- [Required work]
Please retype the material beneath this task exactly, starting with its first line and finishing with the line containing "Volume: PBE gives 20.26 Å³ per atom".

- [Material to process]
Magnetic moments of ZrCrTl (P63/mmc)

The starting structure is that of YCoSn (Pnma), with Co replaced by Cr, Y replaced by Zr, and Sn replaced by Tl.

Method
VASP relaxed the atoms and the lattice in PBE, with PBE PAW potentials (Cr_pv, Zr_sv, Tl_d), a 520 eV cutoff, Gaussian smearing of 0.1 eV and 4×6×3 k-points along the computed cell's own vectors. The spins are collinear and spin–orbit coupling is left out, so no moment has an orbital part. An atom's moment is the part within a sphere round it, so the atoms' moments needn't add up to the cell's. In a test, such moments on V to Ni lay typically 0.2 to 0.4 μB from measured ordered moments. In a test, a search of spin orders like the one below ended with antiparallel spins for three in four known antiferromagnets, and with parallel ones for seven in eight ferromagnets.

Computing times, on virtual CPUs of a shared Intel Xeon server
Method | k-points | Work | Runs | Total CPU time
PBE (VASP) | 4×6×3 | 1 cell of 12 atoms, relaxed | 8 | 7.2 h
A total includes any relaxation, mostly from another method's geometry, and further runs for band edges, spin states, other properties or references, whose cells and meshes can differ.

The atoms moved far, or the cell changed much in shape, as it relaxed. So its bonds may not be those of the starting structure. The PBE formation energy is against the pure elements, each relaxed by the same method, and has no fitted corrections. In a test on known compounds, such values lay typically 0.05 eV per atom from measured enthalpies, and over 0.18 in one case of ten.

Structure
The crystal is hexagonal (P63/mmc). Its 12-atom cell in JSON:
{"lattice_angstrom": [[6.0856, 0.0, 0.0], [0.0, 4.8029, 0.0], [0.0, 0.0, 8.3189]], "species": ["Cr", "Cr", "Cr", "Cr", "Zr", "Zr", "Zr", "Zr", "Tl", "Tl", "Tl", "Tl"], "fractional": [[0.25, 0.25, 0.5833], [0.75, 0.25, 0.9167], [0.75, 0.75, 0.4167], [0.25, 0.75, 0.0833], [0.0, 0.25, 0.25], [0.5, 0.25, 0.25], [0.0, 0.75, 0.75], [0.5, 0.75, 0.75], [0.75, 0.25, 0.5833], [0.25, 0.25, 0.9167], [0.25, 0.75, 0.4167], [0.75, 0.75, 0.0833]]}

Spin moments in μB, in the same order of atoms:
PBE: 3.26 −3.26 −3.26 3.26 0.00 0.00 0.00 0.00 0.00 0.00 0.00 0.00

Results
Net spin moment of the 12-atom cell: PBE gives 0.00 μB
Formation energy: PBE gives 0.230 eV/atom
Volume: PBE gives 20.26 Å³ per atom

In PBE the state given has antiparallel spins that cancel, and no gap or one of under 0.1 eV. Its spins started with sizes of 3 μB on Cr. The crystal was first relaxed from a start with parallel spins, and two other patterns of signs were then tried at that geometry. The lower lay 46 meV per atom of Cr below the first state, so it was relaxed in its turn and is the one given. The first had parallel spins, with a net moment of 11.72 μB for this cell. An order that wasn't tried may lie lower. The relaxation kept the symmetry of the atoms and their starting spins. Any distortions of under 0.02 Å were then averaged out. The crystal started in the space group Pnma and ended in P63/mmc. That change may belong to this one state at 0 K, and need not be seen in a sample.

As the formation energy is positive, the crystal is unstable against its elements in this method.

- [Task solution]
Magnetic moments of ZrCrTl (P63/mmc)

The starting structure is that of YCoSn (Pnma), with Co replaced by Cr, Y replaced by Zr, and Sn replaced by Tl.

Method
VASP relaxed the atoms and the lattice in PBE, with PBE PAW potentials (Cr_pv, Zr_sv, Tl_d), a 520 eV cutoff, Gaussian smearing of 0.1 eV and 4×6×3 k-points along the computed cell's own vectors. The spins are collinear and spin–orbit coupling is left out, so no moment has an orbital part. An atom's moment is the part within a sphere round it, so the atoms' moments needn't add up to the cell's. In a test, such moments on V to Ni lay typically 0.2 to 0.4 μB from measured ordered moments. In a test, a search of spin orders like the one below ended with antiparallel spins for three in four known antiferromagnets, and with parallel ones for seven in eight ferromagnets.

Computing times, on virtual CPUs of a shared Intel Xeon server
Method | k-points | Work | Runs | Total CPU time
PBE (VASP) | 4×6×3 | 1 cell of 12 atoms, relaxed | 8 | 7.2 h
A total includes any relaxation, mostly from another method's geometry, and further runs for band edges, spin states, other properties or references, whose cells and meshes can differ.

The atoms moved far, or the cell changed much in shape, as it relaxed. So its bonds may not be those of the starting structure. The PBE formation energy is against the pure elements, each relaxed by the same method, and has no fitted corrections. In a test on known compounds, such values lay typically 0.05 eV per atom from measured enthalpies, and over 0.18 in one case of ten.

Structure
The crystal is hexagonal (P63/mmc). Its 12-atom cell in JSON:
{"lattice_angstrom": [[6.0856, 0.0, 0.0], [0.0, 4.8029, 0.0], [0.0, 0.0, 8.3189]], "species": ["Cr", "Cr", "Cr", "Cr", "Zr", "Zr", "Zr", "Zr", "Tl", "Tl", "Tl", "Tl"], "fractional": [[0.25, 0.25, 0.5833], [0.75, 0.25, 0.9167], [0.75, 0.75, 0.4167], [0.25, 0.75, 0.0833], [0.0, 0.25, 0.25], [0.5, 0.25, 0.25], [0.0, 0.75, 0.75], [0.5, 0.75, 0.75], [0.75, 0.25, 0.5833], [0.25, 0.25, 0.9167], [0.25, 0.75, 0.4167], [0.75, 0.75, 0.0833]]}

Spin moments in μB, in the same order of atoms:
PBE: 3.26 −3.26 −3.26 3.26 0.00 0.00 0.00 0.00 0.00 0.00 0.00 0.00

Results
Net spin moment of the 12-atom cell: PBE gives 0.00 μB
Formation energy: PBE gives 0.230 eV/atom
Volume: PBE gives 20.26 Å³ per atom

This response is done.